◆ Text excerpt
*** Block opens ***

The Department of Energy may not release a master plan for new Hanford contracts for a few months longer, according to information provided at a virtual question-and-answer session about Hanford environmental cleanup.
The new contracting strategy is expected to shape the way work that will cost taxpayers billions of dollars is divided up at the nuclear reservation and which companies will employ more than 6,000 Hanford workers over the next decade.
The contracting strategy was expected to be released in January, with a draft request for bids later this year, DOE said in fall 2016.
A question about the new contracts was among the several dozen that DOE and regulator officials answered Wednesday.
Doug Shoop, manager of the DOE Hanford Richland Operations Office, said Hanford officials are working with the office of the new energy secretary to release the strategy in the next several months.
All three major cleanup contracts — tank waste, central Hanford and sitewide support — expire in 2018 or 2019. The new strategy also is expected to include some smaller contracts, including for workers’ compensation administration.
“In theory, all should be in place by 2019,” Shoop said.

*** Block closes ***

◆ Work required
According to the article on the new Hanford contracts, in which month was the contracting strategy expected to be released?

◆ Information provided
*** Block opens ***

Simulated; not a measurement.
{"formula": "Mg2CdZnSe4", "space_group": "I-42m", "property": "point defect", "of": {"defect": "Se vacancy"}, "method": {"name": "r²SCAN+rVV10 supercell at one k-point, searched from several starting structures in PBEsol, corrected for its size, and set against HSE06's band edges", "program": "VASP 6.6.1, with our DFT code for the band edges and the permittivity, and pydefect 0.10.1 for the correction", "known_error": "Seven anion vacancies' levels were 0.6 eV from measured ones on average; formation energies were 0.5 eV off for Schottky and Frenkel pairs, nearly all in halides, and a like calculation of neutral oxygen vacancies was 0.8 eV off."}, "notes": ["Charges from +2 to −2 were calculated, in a supercell of 48 atoms whose images lie 11.0 Å apart. There, at one mean-value k-point, away from Γ, VASP relaxed 13 defect structures with PBEsol, and then, with r²SCAN+rVV10, the best at each charge that the defect held. A relaxation stops, often at its first step in the second functional, once it is predicted to gain under 4 meV more in the first or 8 meV in the second, and that gain is counted. One that runs out of steps may have up to 50 meV left. The size correction (after Kumagai and Oba) uses a static permittivity of 7.9 to 8.1 by axis.", "The remaining notes are on the crystal's structure and ground state.", "The gap in r²SCAN+rVV10 is typically 20 to 30% too narrow, by our tests."], "caution": "Some of these results are doubtful; see the notes after them.", "structure": {"cell": {"a": 5.918, "c": 11.706}, "sites": [["Mg", "4d", 0, 0.5, 0.25], ["Cd", "2a", 0, 0, 0], ["Zn", "2b", 0, 0, 0.5], ["Se", "8i", 0.2359, 0.2359, 0.3755]], "relaxed_in": "r²SCAN+rVV10", "starting_structure": "a calculated one from the Alexandria database"}, "values": {"host_band_gap_eV": 2.71, "stable_charges": [2, 0], "transition_levels": [{"charges": "+2/0", "above_valence_band_eV": 1.37, "below_conduction_band_eV": 1.34}], "formation_energy_with_fermi_level_at_valence_band_top_eV": {"+2": -0.52, "+1": 1.1, "0": 2.22, "-1": 5.15, "-2": 8.19}, "formation_energy_with_fermi_level_in_mid_gap_eV": 2.19, "growth_for_these_energies": {"favours_the_defect": "most", "chemical_potentials_from_elements_at_0_K_eV": {"Se": -1.45}, "in_equilibrium_with": ["the phases into which the crystal would decompose, in its place", "elemental Cd", "solid CdSe from the Materials Project"]}, "opposite_growth": {"chemical_potentials_from_elements_at_0_K_eV": {"Se": -0.07}, "in_equilibrium_with": ["the phases into which the crystal would decompose, in its place", "solid MgSe from the Materials Project", "solid MgSe₂ from the Materials Project"], "adds_to_formation_energy_eV": 1.39}, "capture_of_a_carrier": {"charge_before": 1, "captures": "electron", "zero_phonon_line_eV": 1.59, "relaxation_energy_eV": 1.0, "mean_phonon_energy_meV": 15, "huang_rhys_factor": 65.4, "classical_barrier_to_nonradiative_capture_eV": 0.09, "emission_peak_if_radiative_eV": 0.59, "emission_width_at_300_K_eV": 0.54}}, "ground_state": {"method": "r²SCAN+rVV10", "program": "our DFT code", "energy_above_hull_meV_per_atom": 20, "magnetic_order": "none"}, "notes_on_the_results": {"notes": ["Aligned by the mean electrostatic potential, HSE06's valence-band top lies 0.32 eV below r²SCAN+rVV10's, and its conduction-band bottom 0.17 eV above r²SCAN+rVV10's, whose gap is 2.22 eV with the supercell's settings. Unless it is said below, a deep level stays put while those edges move, so its depth changes by that edge's shift.", "The level (+2/0) takes more than one electron at once (negative U), and there the charge +1 lies 0.25 eV higher. No negative state was found to be stable in the gap (though the crossing (0/−1) lies only 0.21 eV inside the conduction band).", "At a charge of +2, its nearest Zn (at first 2.45 Å away) moves about 0.6 Å outwards, its 2 nearest Mg (at first 2.56 Å away) move about 0.6 Å outwards, and its nearest Cd (at first 2.65 Å away) moves about 0.65 Å outwards. At a charge of 0, its nearest Zn (at first 2.45 Å away) moves about 0.45 Å outwards, its 2 nearest Mg (at first 2.56 Å away) move about 0.25 Å inwards, and its nearest Cd (at first 2.65 Å away) moves about 0.95 Å inwards.", "At a charge of −2 it or the atoms near it can rearrange, but the best such structure that was found misses being stable by 0.53 eV where it comes nearest: its nearest Zn (at first 2.45 Å away) moves about 0.55 Å inwards, its 2 nearest Mg (at first 2.56 Å away) move about 0.5 Å inwards, and its nearest Cd (at first 2.65 Å away) moves about 0.65 Å inwards.", "These energies put the crystal 20 meV per atom above its competing phases of other formulas, which is within the functional's error, so it is taken as level with them, which narrows the chemical potentials' range or fixes them.", "At a charge of +1 the defect can capture an electron from the conduction-band bottom, which frees 1.59 eV. The atoms then move, by 7.7 amu^½ Å in mass-weighted distance, and give 1.00 eV to phonons, so the emission peaks at 0.59 eV. Of that relaxation, 0.12 eV is the correction for the cell's size, mostly for the ions' polarisation beyond it. The motion and its forces are only those within the cell. By the forces that set off that motion, the phonons' mean energy is 15 meV, and so the Huang–Rhys factor is 65. That makes the band 0.29 eV wide at half its height in the cold, and 0.54 eV at 300 K. The two states' parabolas cross 0.09 eV up, which is the classical barrier to capture without light. Any error in HSE06's gap passes into these energies. This capture is at the level (+1/0), 1.13 eV above the valence-band top and 1.59 eV below the conduction-band bottom. That isn't among the levels above, since the state at a charge of +1 misses being stable by 0.25 eV where it comes nearest. In that state, with one unpaired electron and 34% of the atoms' spin on one Cd, its nearest Zn (at first 2.45 Å away) moves about 0.55 Å outwards, its 2 nearest Mg (at first 2.56 Å away) move about 0.1 Å outwards, and its nearest Cd (at first 2.65 Å away) moves about 0.3 Å inwards. Stiff modes rule the phonons' mean energy, so the Huang–Rhys factor is a lower bound. In our tests in GaN, this method's emission peaks were 0.15 to 0.9 eV too low.", "With the Fermi level less than 0.26 eV above the valence-band top its energy is below zero, so it would form until it had pushed the Fermi level back.", "HSE06 often makes so wide a gap too narrow, by a few tenths of an eV or, in the widest, by over 2 eV, so levels may lie further from one edge or both than is given, and one just inside the true gap may be missed. The edges' error also passes into the formation energies of charged states, and of those with a shallow or localised carrier."]}, "run_times": {"this_property": ["Our DFT code, r²SCAN single point, 2 runs (8 atoms): 6 s (75 k-points) and 11 s (200 k-points) on 4 vCPUs.", "Our DFT code, r²SCAN single point with band energies, 3 runs (8 atoms): from 5 s (75 k-points, bands at 3 k-points) to 17 s (75 k-points, bands at 49 k-points) on 4 vCPUs, summing to 30 s.", "Our DFT code, HSE06 single point (8 atoms, 75 k-points): 55 s on 16 vCPUs (AMD EPYC).", "Our DFT code, r²SCAN DFPT Γ-point phonons, permittivity and Born charges with their ground state (8 atoms, 75 k-points, further k-points of its own for the field's response): 23 s on 16 vCPUs (AMD EPYC).", "pydefect, finite-size charge corrections, 15 runs: 2 to 3 s each on 4 vCPUs, summing to 34 s.", "Its runs, timed or not, include those on the perfect crystal, and any on an element, but not those behind its hull of competing phases."]}}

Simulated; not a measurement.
{"formula": "CaYRhPd", "space_group": "P4mm", "property": "relaxed structure and formation energy", "method": {"name": "r²SCAN", "program": "dft", "known_error": "On alloys and other crystals with few anions or none in our tests, it missed measured formation enthalpies by 0.05 eV per atom and volumes by 1.5% on average. Its competing phases and elements may have used any of our builds. Put on one zero, their energies agreed within 0.13 meV per atom in nine of ten, but about one magnetic run in fifty ended in another state."}, "notes": ["A learned potential took the relaxation's first steps, and DFT finished it. No distortion of lower symmetry was looked for, except any that an order of spins or orbitals brings, so the crystal may be unstable against one.", "The hull is built from a list of measured and predicted phases of these elements, in the same method. Most of those were relaxed by a learned potential and then loosely by DFT, which in a few left the potential's cell as it was.", "In our tests the cohesive energies of 22 transition metals missed by 0.4 eV per atom on average, and a compound carries its elements' errors in proportion.", "The states at the Fermi level are averaged over about 0.1 eV.", "Our list of phases has no other structure of this formula, so none was compared."], "structure": {"cell": {"a": 3.433, "c": 7.041}, "sites": [["Ca", "1a", 0, 0, 0], ["Y", "1a", 0, 0, 0.4849], ["Rh", "1b", 0.5, 0.5, 0.2635], ["Pd", "1b", 0.5, 0.5, 0.7289]], "relaxed_in": "r²SCAN", "before_relaxation": {"source": "a calculated one from the Alexandria database", "space_group": "P4mm", "cell": {"a": 3.432, "c": 7.203}, "sites": [["Ca", "1a", 0, 0, 0], ["Y", "1a", 0, 0, 0.4884], ["Rh", "1b", 0.5, 0.5, 0.2632], ["Pd", "1b", 0.5, 0.5, 0.7304]]}}, "values": {"formation_energy_eV_per_atom": -0.732, "energy_above_hull_meV_per_atom": 41, "cohesive_energy_eV_per_atom": 4.67, "band_gap_eV": 0.0, "states_at_fermi_level_per_eV_per_atom": 0.31, "unenhanced_sommerfeld_coefficient_mJ_per_K2_per_mol_of_atoms": 0.74, "density_g_per_cm3": 6.77, "volume_Å3_per_atom": 20.75, "magnetic_order": "none", "dimensions_of_bonding": 3, "is_polar": true, "nearest_neighbours_Å": {"Y–Rh": 2.89, "Y–Pd": 2.97, "Ca–Rh": 3.06}, "neighbours": {"Ca": "4 Rh at 3.06 Å, 4 Pd at 3.09 Å, 1 Y at 3.41 Å and 4 Ca at 3.43 Å", "Y": "4 Rh at 2.89 Å, 4 Pd at 2.97 Å, 1 Ca at 3.41 Å and 4 Y at 3.43 Å", "Rh": "4 Y at 2.89 Å, 4 Ca at 3.06 Å, 1 Pd at 3.28 Å and 4 Rh at 3.43 Å", "Pd": "4 Y at 2.97 Å, 4 Ca at 3.09 Å, 1 Rh at 3.28 Å and 4 Pd at 3.43 Å"}, "lowest_mixture_of_other_formulas": [{"formula": "CaPd", "space_group": "Cmcm", "share_of_atoms": 0.5, "formation_energy_eV_per_atom": -0.67, "structure_is_by_analogy": true}, {"formula": "YRh", "space_group": "Pm-3m", "share_of_atoms": 0.5, "formation_energy_eV_per_atom": -0.874, "structure_is_from": "the Materials Project"}], "energy_above_that_mixture_meV_per_atom": 41}, "notes_on_the_results": {"notes": ["The formation energy is relative to fcc Ca, hcp Y (ferromagnetic in r²SCAN, unlike the real metal; the moments lower that metal by about 40 meV per Y atom), fcc Rh and fcc Pd (ferromagnetic in r²SCAN, unlike the real metal; the moments lower that metal by about 10 meV per Pd atom).", "No lower state came from starting with parallel or opposed spins."]}, "run_times": {"relaxation_and_ground_state": ["The learned potential PET-MAD, first guess at the structure, which DFT may not use (4 atoms): 12 s on 4 vCPUs (AMD EPYC).", "r²SCAN single point, 10 runs: from 5 s (4 atoms, 384 k-points, light settings) to 29 s (8 atoms, 192 k-points, spin-polarised, light settings) on 4 vCPUs (AMD EPYC), summing to 2.2 min.", "r²SCAN relaxation (4 atoms, 486 k-points, 5 steps): 13 s on 4 vCPUs (AMD EPYC).", "r²SCAN relaxation (4 atoms, 2,560 k-points, 5 steps): 11 s on 16 vCPUs (AMD EPYC).", "r²SCAN single point with band energies (4 atoms, 512 k-points, bands at 234 k-points): 11 s on 4 vCPUs (AMD EPYC).", "Together these used 14 vCPU-minutes."]}}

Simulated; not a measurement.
{"material": "amorphous Hf₅₀Si₂₃Lu₁₄Al₁₃ oxide", "nominal_atomic_percent": {"Al": 4.54, "Hf": 17.45, "Lu": 4.89, "O": 65.1, "Si": 8.03}, "how_its_cells_were_made": "The learned potential PET-MAD-S 1.6 cooled 6 melts of about 100 atoms (starting temperature 4300 to 4400 K) at 94 to 97 K/ps, with its pressure corrected to DFT's, to 45% of their starting temperature, and then to 300 K in a few ps. VASP, in r²SCAN+rVV10 without spin, then relaxed each glass's atoms and volume at 0 K. Springs kept the hot anions from pairing. So fast a quench leaves more disorder than a real glass has, and the composition may really crystallise or unmix.", "cell": "Number 1 of 6. One cell's values scatter about the glass's.", "atoms_in_the_cell": {"Al": 5, "Hf": 17, "Lu": 5, "O": 65, "Si": 8}, "structure": {"method": "A learned potential's quench, last relaxed in r²SCAN+rVV10 by our DFT code.", "cubic_cell_side_angstrom": 10.774, "positions_angstrom": {"Al": [[8.71, 4.09, 9.43], [6.94, 5.8, 2.65], [5.47, 5.47, 5.69], [5.81, 8.76, 0.08], [0.63, 4.49, 8.78]], "Hf": [[0.3, 10.57, 10.68], [9.98, 7.18, 9.93], [7.58, 0.51, 5.73], [9.95, 1.56, 8.15], [5.11, 2.38, 6.23], [10.5, 9.4, 5.98], [3.94, 6.7, 2.54], [7.13, 8.11, 4.66], [5.19, 0.28, 8.79], [1.37, 2.66, 2.02], [2.12, 6.4, 5.75], [6.9, 8.21, 7.89], [9.79, 0.45, 2.86], [1.62, 1.08, 5.0], [2.36, 1.8, 7.96], [9.98, 6.43, 6.69], [3.0, 9.05, 7.34]], "Lu": [[4.36, 3.26, 0.52], [6.43, 0.58, 2.69], [3.26, 5.47, 8.61], [2.68, 8.2, 10.74], [9.86, 5.81, 3.16]], "O": [[8.37, 2.36, 5.52], [0.32, 6.18, 4.82], [2.26, 6.54, 1.38], [8.28, 3.43, 0.24], [0.18, 10.21, 4.24], [0.56, 8.61, 10.07], [8.05, 7.06, 3.14], [9.83, 5.48, 8.67], [6.93, 9.9, 1.04], [1.51, 10.39, 6.52], [0.28, 1.89, 3.67], [4.85, 1.2, 10.62], [3.1, 8.39, 3.11], [8.92, 7.74, 8.01], [2.21, 3.59, 8.78], [9.14, 0.13, 9.76], [4.76, 3.91, 4.81], [9.19, 7.92, 5.38], [6.46, 4.07, 6.45], [6.48, 6.91, 6.26], [2.6, 2.84, 3.67], [10.35, 3.2, 9.39], [2.98, 1.69, 1.22], [4.82, 4.96, 9.96], [5.96, 7.35, 9.65], [8.41, 3.09, 7.93], [9.38, 0.08, 6.8], [6.15, 2.66, 1.73], [2.18, 4.03, 0.67], [6.48, 5.75, 1.01], [5.92, 1.25, 4.73], [6.4, 1.05, 7.28], [7.41, 5.29, 9.31], [5.52, 9.25, 3.94], [4.36, 9.69, 10.44], [3.11, 10.73, 4.31], [2.22, 10.22, 0.59], [6.88, 9.76, 9.43], [5.7, 6.28, 3.89], [0.59, 2.08, 6.8], [3.24, 8.02, 5.71], [3.94, 5.56, 6.64], [4.77, 7.72, 1.12], [10.41, 6.32, 0.99], [8.47, 8.21, 10.6], [2.95, 7.61, 8.73], [7.22, 9.36, 6.28], [5.02, 9.25, 7.68], [3.13, 1.96, 6.07], [1.2, 5.77, 9.97], [4.43, 10.54, 2.13], [0.82, 0.88, 9.11], [1.15, 5.38, 7.25], [4.45, 2.24, 8.19], [9.5, 10.0, 1.22], [8.02, 4.39, 2.75], [0.78, 7.89, 6.81], [0.18, 1.26, 1.27], [3.21, 0.03, 8.47], [8.86, 4.95, 5.92], [0.47, 4.49, 2.2], [2.88, 5.53, 4.07], [8.1, 10.39, 3.91], [8.34, 1.77, 2.38], [4.24, 4.54, 2.3]], "Si": [[3.98, 9.67, 3.5], [1.16, 5.39, 0.88], [8.24, 9.84, 10.74], [3.71, 0.25, 0.69], [3.6, 4.09, 3.72], [6.21, 5.81, 10.21], [7.71, 3.13, 1.7], [8.05, 3.65, 6.41]]}}, "density": {"method": "The volume that VASP's r²SCAN+rVV10 gave after the learned potential's quench.", "known_error": "It was 4% from the measured density (root mean square) in 45 oxide glasses and dense films.", "g_per_cm3": 7.05}, "thermal_conductivity": {"method": "Calculated by the harmonic theory of Allen and Feldman, in r²SCAN+rVV10 without spin, by our plane-wave PAW DFT code. That relaxed the cell's atoms again at its volume, to 0.003 eV/Å, and found its force constants by perturbation theory, at 500 eV and Γ. They were interpolated to 4×4×4 wavevectors, with the long-ranged forces of the Born charges. A mode's diffusivity sums its couplings to the others by the heat flux, and we gave that sum's delta function a Gaussian's standard deviation of 1.3 meV, which is four spacings of the lower half of the modes. The modes have Bose–Einstein statistics, and the structure is frozen at every temperature. Anharmonicity, the long free paths of sound waves, any electrons' heat and a film's interfaces are left out.", "known_error": "It usually reads low, and it failed its check on films. For about 55 bulk oxide glasses at room temperature, it gave a median 0.8 of the measured value, and 0.65 to 1.1 for eight in ten. About a quarter of those were measured as diffusivities, which we multiplied by our own heat capacities. For 19 oxide and nitride films the median was 0.8 too, but that range was 0.5 to 1.6, and it predicted the changes between one laboratory's films no better than assuming none. In–Zn and In–Ga–Zn oxides read 0.45 to 0.75, and no oxide of Hf or Zr could be checked. Other temperatures are nearly unchecked, and the cold values can be much lower still, as Si₃N₄'s was at 100 K.", "at_300_k_w_per_m_k": 0.73, "along_x_y_and_z_at_300_k_w_per_m_k": [0.769, 0.725, 0.694], "by_temperature_w_per_m_k": {"100 K": 0.354, "150 K": 0.488, "200 K": 0.593, "250 K": 0.672, "300 K": 0.73, "400 K": 0.805, "500 K": 0.848, "600 K": 0.874}}, "dielectric_response": {"method": "Perturbation theory in r²SCAN+rVV10 by our DFT code, on a shifted 2×2×2 mesh, with the ions' part from the harmonic modes at Γ. One soft mode can dominate that part in a cell.", "known_error": "These weren't themselves checked against measurements. In 356 oxide cells both constants were a median 2% above those of a method in VASP, whose static constant erred by about 25% against measured oxides. That one was 1.6 to 1.8 times too high for five of nine films with much La or Zr, and only 0.4 to 0.6 of the four highest measured constants, those of Nb₂O₅, SrTa₂O₆, LaLuO₃ and a bismuth borate.", "electronic_dielectric_constant": 3.56, "static_dielectric_constant": 13.6, "mean_born_charges_e": {"Al": 3.01, "Hf": 4.71, "Lu": 3.73, "O": -2.19, "Si": 3.62}}, "run_times": ["r²SCAN+rVV10 relaxation, perturbation theory with a field and Allen–Feldman sums in our DFT code (100 atoms): 654 s on 16 vCPUs (AMD EPYC)."]}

*** Block closes ***

◆ Result for this exercise
The contracting strategy was expected to be released in January.